(Source extract Opens)

In the last two days I've been watching You've Got Mail over and over. The first time as a normal feature film the second with the commentary from director and producer, the third with the music sound track only, the forth normally once again and I was in the middle of the fifth time when Ed came to bed and I had to turn off the TV.

Though I am enjoying it immensely it is not entirely for that purpose. It is part of the self-education on script writing in honor of the ongoing Script Frenzy. Some might say it is a not very subtle form of procrastination, this insistence that all this movie watching this month is on behalf of my script. And they'd probably have a point. But I have been learning a lot which is what I set my mind to for this year's Script Frenzy--to make it more about learning the art and craft of film stories than about a frantic typing of nicely formatted words that can barely be called a story and read more like a rambling novel with oddly indented dialog.

(Source extract Closes)

* [Action item]: According to the text about watching You've Got Mail, whose commentary accompanied the film during the second viewing?

(Raw data Opens)

Relaxed surfaces of IrAl3S6 (Cc)

Miller indices refer to the conventional cell with roughly a = 7.0 Å, b = 9.9 Å, c = 10.8 Å, beta = 108.7°. A slab's termination, or an adsorbate's site, needn't be the most stable one. Unless it was free, the lattice is the bulk crystal's, which may come from another functional.

A (010) slab (12 Al, 4 Ir and 24 S atoms), relaxed in r2SCAN+rVV10:
40
Lattice="6.9288 0 0 3.3995 10.2857 0 0 0 22.273" pbc="T T F"
S 4.968 1.527 6.892
S 8.789 8.64 7.031
S 5.021 5.169 7.105
Ir 6.884 0.09 7.359
S 5.012 8.73 7.445
S 1.839 1.587 7.503
S 1.753 5.049 7.516
Al 3.508 3.424 7.579
Al 3.269 6.764 7.59
Al 7.002 10.178 7.618
Al 5.285 5.128 9.378
S 6.85 0.038 9.621
Al 1.637 1.596 9.856
S 3.504 3.513 9.89
Ir 1.784 5.137 9.92
S 3.592 6.723 9.852
Al 5.009 8.721 9.873
S 7.018 3.529 10.008
S 6.868 6.697 10.035
S 6.774 10.271 9.962
S 1.704 1.554 12.238
S 8.538 5.128 12.311
S 5.253 8.672 12.265
S 5.356 1.58 12.42
Al 6.774 3.578 12.4
Al 6.801 6.738 12.417
S 8.668 8.655 12.383
Ir 6.948 10.28 12.353
S 5.085 5.181 12.652
Al 3.52 10.271 12.895
Al 5.034 1.621 14.683
Al 1.838 5.035 14.655
Al 8.672 8.566 14.694
S 6.777 3.587 14.828
S 7.003 6.73 14.77
S 6.917 10.192 14.757
Ir 5.119 5.233 14.914
S 6.786 0.026 15.168
S 3.624 3.497 15.242
S 3.203 6.67 15.381

A (010) slab with H added as an adsorbate (12 Al, 1 H, 4 Ir and 24 S atoms, net moment 1 μB), relaxed in r2SCAN+rVV10 with the first 20 atoms held:
41
Lattice="6.9288 0 0 3.3995 10.2857 0 0 0 22.273" pbc="T T F"
S 4.968 1.527 5.642
S 8.789 8.64 5.781
S 5.021 5.169 5.855
Ir 6.884 0.09 6.109
S 5.012 8.73 6.195
S 1.839 1.587 6.253
Al 3.508 3.424 6.329
S 1.753 5.049 6.266
Al 3.269 6.764 6.34
Al 7.002 10.178 6.368
Al 5.285 5.128 8.128
S 6.85 0.038 8.371
Al 1.637 1.596 8.606
S 3.504 3.513 8.64
S 3.592 6.723 8.602
Al 5.009 8.721 8.623
Ir 1.784 5.137 8.67
S 6.774 10.271 8.712
S 7.018 3.529 8.758
S 6.868 6.697 8.785
S 1.741 1.527 10.996
S 5.286 8.666 11.009
Al 6.66 3.619 11.131
S 8.48 5.109 11.06
Al 6.686 6.691 11.146
S 8.733 8.658 11.13
Ir 6.98 10.267 11.098
S 5.371 1.579 11.204
S 4.985 5.171 11.28
Al 3.548 10.255 11.642
Al 1.728 5.083 13.393
Al 8.71 8.542 13.429
Al 5.13 1.563 13.475
S 6.95 6.763 13.483
S 6.968 10.179 13.509
S 6.786 3.55 13.569
Ir 5.083 5.174 13.763
S 10.25 10.263 13.93
S 3.642 3.48 14.016
S 3.136 6.621 14.177
H 5.436 5.398 15.288

A (010) slab with H added as an adsorbate (12 Al, 1 H, 4 Ir and 24 S atoms, net moment 1 μB), relaxed in r2SCAN+rVV10 with the first 20 atoms held:
41
Lattice="6.9288 0 0 3.3995 10.2857 0 0 0 22.273" pbc="T T F"
S 4.968 1.527 5.642
S 8.789 8.64 5.781
S 5.021 5.169 5.855
Ir 6.884 0.09 6.109
S 5.012 8.73 6.195
S 1.839 1.587 6.253
Al 3.508 3.424 6.329
S 1.753 5.049 6.266
Al 3.269 6.764 6.34
Al 7.002 10.178 6.368
Al 5.285 5.128 8.128
S 6.85 0.038 8.371
Al 1.637 1.596 8.606
S 3.504 3.513 8.64
S 3.592 6.723 8.602
Al 5.009 8.721 8.623
Ir 1.784 5.137 8.67
S 6.774 10.271 8.712
S 7.018 3.529 8.758
S 6.868 6.697 8.785
S 1.613 1.519 10.982
S 8.581 5.152 11.034
S 5.205 8.665 11.022
Ir 3.454 0.028 11.095
S 8.604 8.677 11.115
S 5.289 1.628 11.23
Al 6.804 3.607 11.199
Al 6.76 6.672 11.164
S 5.114 5.131 11.349
Al 3.395 10.248 11.674
Al 2.086 4.869 13.321
Al 8.124 8.801 13.335
Al 4.809 1.59 13.448
S 3.109 0.069 13.502
S 7.13 3.509 13.577
S 7.228 6.709 13.557
Ir 5.439 5.141 13.847
S 3.604 6.557 13.985
S 9.835 10.222 13.978
S 3.858 3.494 14.239
H 3.196 6.562 15.276

A (010) slab with H added as an adsorbate (12 Al, 1 H, 4 Ir and 24 S atoms, net moment 1 μB), relaxed in r2SCAN+rVV10 with the first 20 atoms held:
41
Lattice="6.9288 0 0 3.3995 10.2857 0 0 0 22.273" pbc="T T F"
S 4.968 1.527 5.642
S 8.789 8.64 5.781
S 5.021 5.169 5.855
Ir 6.884 0.09 6.109
S 5.012 8.73 6.195
S 1.839 1.587 6.253
Al 3.508 3.424 6.329
S 1.753 5.049 6.266
Al 3.269 6.764 6.34
Al 7.002 10.178 6.368
Al 5.285 5.128 8.128
S 6.85 0.038 8.371
Al 1.637 1.596 8.606
S 3.504 3.513 8.64
S 3.592 6.723 8.602
Al 5.009 8.721 8.623
Ir 1.784 5.137 8.67
S 6.774 10.271 8.712
S 7.018 3.529 8.758
S 6.868 6.697 8.785
S 1.639 1.527 10.963
S 5.179 8.687 10.98
Ir 3.463 0.015 11.114
S 8.558 5.156 11.055
S 8.634 8.647 11.063
S 5.325 1.587 11.222
Al 6.792 3.619 11.185
Al 6.664 6.698 11.176
S 5.073 5.088 11.312
Al 3.403 10.214 11.583
Al 2.357 4.5 13.225
Al 8.96 7.923 13.231
S 3.007 0.265 13.439
Al 4.983 1.399 13.451
S 6.837 7.115 13.458
S 7.188 3.558 13.559
Ir 5.47 5.15 13.793
H 6.653 9.283 13.892
S 9.908 9.993 13.908
S 3.342 6.329 14.143
S 4.084 3.339 14.253

A (010) slab (12 Al, 4 Ir and 24 S atoms), relaxed in HSE06+D4 with the first 20 atoms held:
40
Lattice="6.9288 0 0 3.3995 10.2857 0 0 0 22.273" pbc="T T F"
S 4.968 1.527 5.642
S 8.789 8.64 5.781
S 5.021 5.169 5.855
Ir 6.884 0.09 6.109
S 5.012 8.73 6.195
S 1.839 1.587 6.253
Al 3.508 3.424 6.329
S 1.753 5.049 6.266
Al 3.269 6.764 6.34
Al 7.002 10.178 6.368
Al 5.285 5.128 8.128
S 6.85 0.038 8.371
Al 1.637 1.596 8.606
S 3.504 3.513 8.64
S 3.592 6.723 8.602
Al 5.009 8.721 8.623
Ir 1.784 5.137 8.67
S 6.774 10.271 8.712
S 7.018 3.529 8.758
S 6.868 6.697 8.785
S 1.71 1.546 10.963
S 8.507 5.132 11.022
S 5.263 8.674 10.987
S 5.345 1.586 11.106
Al 6.74 3.594 11.113
Al 6.774 6.735 11.134
S 8.671 8.668 11.074
Ir 6.946 10.276 11.068
S 5.062 5.186 11.349
Al 3.506 10.279 11.573
Al 1.836 5.036 13.331
Al 5.019 1.614 13.359
Al 8.683 8.573 13.364
S 6.778 3.595 13.5
S 7.003 6.737 13.455
S 6.927 10.179 13.461
Ir 5.125 5.235 13.602
S 6.779 0.04 13.84
S 3.635 3.504 13.908
S 3.2 6.666 14.043

A (010) slab with H added as an adsorbate (12 Al, 1 H, 4 Ir and 24 S atoms, net moment 1 μB), relaxed in HSE06+D4 with the first 20 atoms held:
41
Lattice="6.9288 0 0 3.3995 10.2857 0 0 0 22.273" pbc="T T F"
S 4.968 1.527 5.642
S 8.789 8.64 5.781
S 5.021 5.169 5.855
Ir 6.884 0.09 6.109
S 5.012 8.73 6.195
S 1.839 1.587 6.253
Al 3.508 3.424 6.329
S 1.753 5.049 6.266
Al 3.269 6.764 6.34
Al 7.002 10.178 6.368
Al 5.285 5.128 8.128
S 6.85 0.038 8.371
Al 1.637 1.596 8.606
S 3.504 3.513 8.64
S 3.592 6.723 8.602
Al 5.009 8.721 8.623
Ir 1.784 5.137 8.67
S 6.774 10.271 8.712
S 7.018 3.529 8.758
S 6.868 6.697 8.785
S 1.754 1.519 10.971
S 8.45 5.109 11.026
S 5.296 8.669 10.98
S 5.368 1.577 11.144
Al 6.63 3.63 11.091
Al 6.655 6.679 11.113
S 8.739 8.665 11.07
Ir 6.986 10.262 11.064
S 4.959 5.171 11.215
Al 3.545 10.258 11.564
Al 1.695 5.106 13.325
Al 5.151 1.546 13.404
S 6.921 6.767 13.426
Al 8.739 8.542 13.351
S 6.768 3.555 13.493
S 7.002 10.162 13.464
Ir 5.068 5.165 13.68
S 10.271 10.265 13.848
S 3.646 3.478 13.918
S 3.123 6.614 14.104
H 5.404 5.37 15.209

(Raw data Closes)

* [Exercise answer]: The commentary came from the director and producer.